Midway through the current term for Alan Garcia, Peru's president, approval ratings had him in the mid-20's (actually up from 19% in the later part of 2008). This displeasure mirrors public sentiment during my 1986 trip to Peru, when the same Alan Garcia presided over an economy that experienced one of the highest yearly inflation rates on record. During his term from 1985-1990 the average inflation rate was often over 100% per year but in 1990 it climbed to an astronomical 7,482% (World Development indicators Database). During this time there were limits on the amount of food that a family could buy and the thinly-stocked markets changed their prices by the hour. In one of many efforts to control inflation, the Peruvian government changed the currency in 1985 from the Sol (Spanish for "sun") to the Inti (Quechua for "sun"). Just as the underlying translation of the currency's name didn't change, neither did the economic outlook. In 1991, the government changed the currency again, introducing the Nuevo Sol ("new sun") and valuing it at 1,000,000 Intis to the Nuevo Sol. (note the image of a 5 million Inti note below)
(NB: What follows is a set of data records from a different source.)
Estimates from a network trained on simulations for materials that may not exist

ML-r2SCAN+rVV10 gives tetragonal LaTa$_{2}$Cu$_{2}$O$_{4}$S$_{2}$ (#139) a Drude plasma frequency of 2.52 eV.
ML-r²SCAN gives the (0001) surface of Ta2CAs2 (R-3m) an E$_{ad}$ of F using r²SCAN of 1.04 eV.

Surrogate-model predictions for possibly hypothetical materials (not simulated directly):

Within ML-r2SCAN+rVV10 with HSE06 band edges, monolayer arsenene on Co(0001) (remark: this method failed a lab check) is found to have an electron barrier of 0.7 eV.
Values estimated by a neural network for real and hypothetical materials

We ran ML-r2SCAN+U shifted to the HSE06 gap on La2Ca2O5 [Cm] and found that its onset of direct absorption at 10 per μm is 5.7 eV.
When Tl3SbO3 [Pmna] is calculated with ML-r2SCAN+U shifted to the HSE06 gap, the onset of direct absorption at 10 per μm is 2.6 eV.
We ran ML-r2SCAN+U shifted to the HSE06 gap on Tl2CsUBr6 [C2/m] and found that its onset of direct absorption at 10 per μm is 4.0 eV.
When Na2HfS3 [C2/m] is calculated with ML-r2SCAN shifted to the HSE06 gap, the onset of direct absorption at 10 per μm is 3.6 eV.
When Cs4Na2CaO4 [C2/m] is calculated with ML-r2SCAN shifted to the HSE06 gap, the onset of direct absorption at 10 per μm is 4.2 eV.
When TeC4N10H10Cl2 [P-1] is calculated with ML-r2SCAN+rVV10 shifted to the HSE06 gap, the onset of direct absorption at 10 per μm is 4.3 eV.
When (NH4)2TiAs4O13 [P-1] is calculated with ML-r2SCAN+rVV10 shifted to the HSE06 gap, the onset of direct absorption at 10 per μm is 5.3 eV.
When CsWF6 [P-1] is calculated with ML-r2SCAN+U shifted to the HSE06 gap, the onset of direct absorption at 10 per μm is 6.5 eV.
When RaBrF [P4/nmm] is calculated with ML-r2SCAN+rVV10 shifted to the HSE06 gap, the onset of direct absorption at 10 per μm is 7.1 eV.
When InRhSe3 [Pnma] is calculated with ML-r2SCAN+rVV10 shifted to the HSE06 gap, the onset of direct absorption at 10 per μm is 2.1 eV.
When GaCeO3 [Pnma] is calculated with ML-r2SCAN shifted to the HSE06 gap, the onset of direct absorption at 10 per μm is 5.7 eV.
We ran ML-r2SCAN shifted to the HSE06 gap on Ca2Sc4Zn7N10 [Pca2_1] and found that its onset of direct absorption at 10 per μm is 3.5 eV.
When Ag7TiF12 [P-1] is calculated with ML-r2SCAN+U shifted to the HSE06 gap, the onset of direct absorption at 10 per μm is 1.3 eV.
When Mg4Ti2Cu6Sb3As3 [P-1] is calculated with ML-r2SCAN shifted to the HSE06 gap, the onset of direct absorption at 10 per μm is 1.3 eV.
When KCaMoF6 [P-31c] is calculated with ML-r2SCAN+U+rVV10 shifted to the HSE06 gap, the onset of direct absorption at 10 per μm is 8.1 eV.
When RbTl4Cl5 [C2/m] is calculated with ML-r2SCAN+rVV10 shifted to the HSE06 gap, the onset of direct absorption at 10 per μm is 4.3 eV.
We ran ML-r2SCAN+U+rVV10 shifted to the HSE06 gap on TlMo2S2Cl7 [Pmmn] and found that its onset of direct absorption at 10 per μm is 3.0 eV.
We ran ML-r2SCAN shifted to the HSE06 gap on FeY2S4 [I-42m] and found that its onset of direct absorption at 10 per μm is 3.1 eV.
We ran ML-r2SCAN+U shifted to the HSE06 gap on MnAsF5 [Immm] and found that its onset of direct absorption at 10 per μm is 5.7 eV.
We ran ML-r2SCAN shifted to the HSE06 gap on NaSbTeO6 [P-31c] and found that its onset of direct absorption at 10 per μm is 5.4 eV.
When Ni3Mo2O9 [C2/c] is calculated with ML-r2SCAN shifted to the HSE06 gap, the onset of direct absorption at 10 per μm is 3.9 eV.
When Ba7HgFe6F34 [C2/m] is calculated with ML-r2SCAN+U shifted to the HSE06 gap, the onset of direct absorption at 10 per μm is 6.0 eV.
We ran ML-r2SCAN+rVV10 shifted to the HSE06 gap on Ce2IBrO2 [I4/mmm] and found that its onset of direct absorption at 10 per μm is 5.9 eV.
When C30H22Co2Br4O10 [P-1] is calculated with ML-r2SCAN+rVV10 shifted to the HSE06 gap, the onset of direct absorption at 10 per μm is 3.9 eV.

Learned estimates of DFT results for possibly hypothetical materials (not simulated directly)

[ML-r2SCAN+U] rhombohedral MnO₂Sn (R3̄m, No. 166), neutral Sn monovacancy, Sn-rich limit: defect formation enthalpy ΔH_f = 0.64 eV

While Peru's embattled president is the same from my trip 23 years ago, many things have changed. Most importantly, the terrorist activity by the Maoist Sendero Luminoso (Shining Path) and Movimiento Revolucionario Tupac Amaru (MRTA), who during the 1980's controlled perhaps a third of the country, has been quelled. Peru is much safer now than in the 1980's. In 1986 I remember curfews in place in Lima and I remember being afraid to go out after dark in Cusco. The few travelers that were visiting Cusco banded together for safety. Anyone who ventured into the Mercado San Pedro came out with razor blade slashes on their backpacks. In 1986 I was afraid to hike the Inca Trail but in 2009 our family did it and we booked it online. In 1986 there were car bombs, hijackings, kidnappings, power outages and endemic drug trafficking but in 2009, the closest thing to violence I've seen in Cusco was a heated-but-peaceful street demonstration of campesinos protesting water privatization.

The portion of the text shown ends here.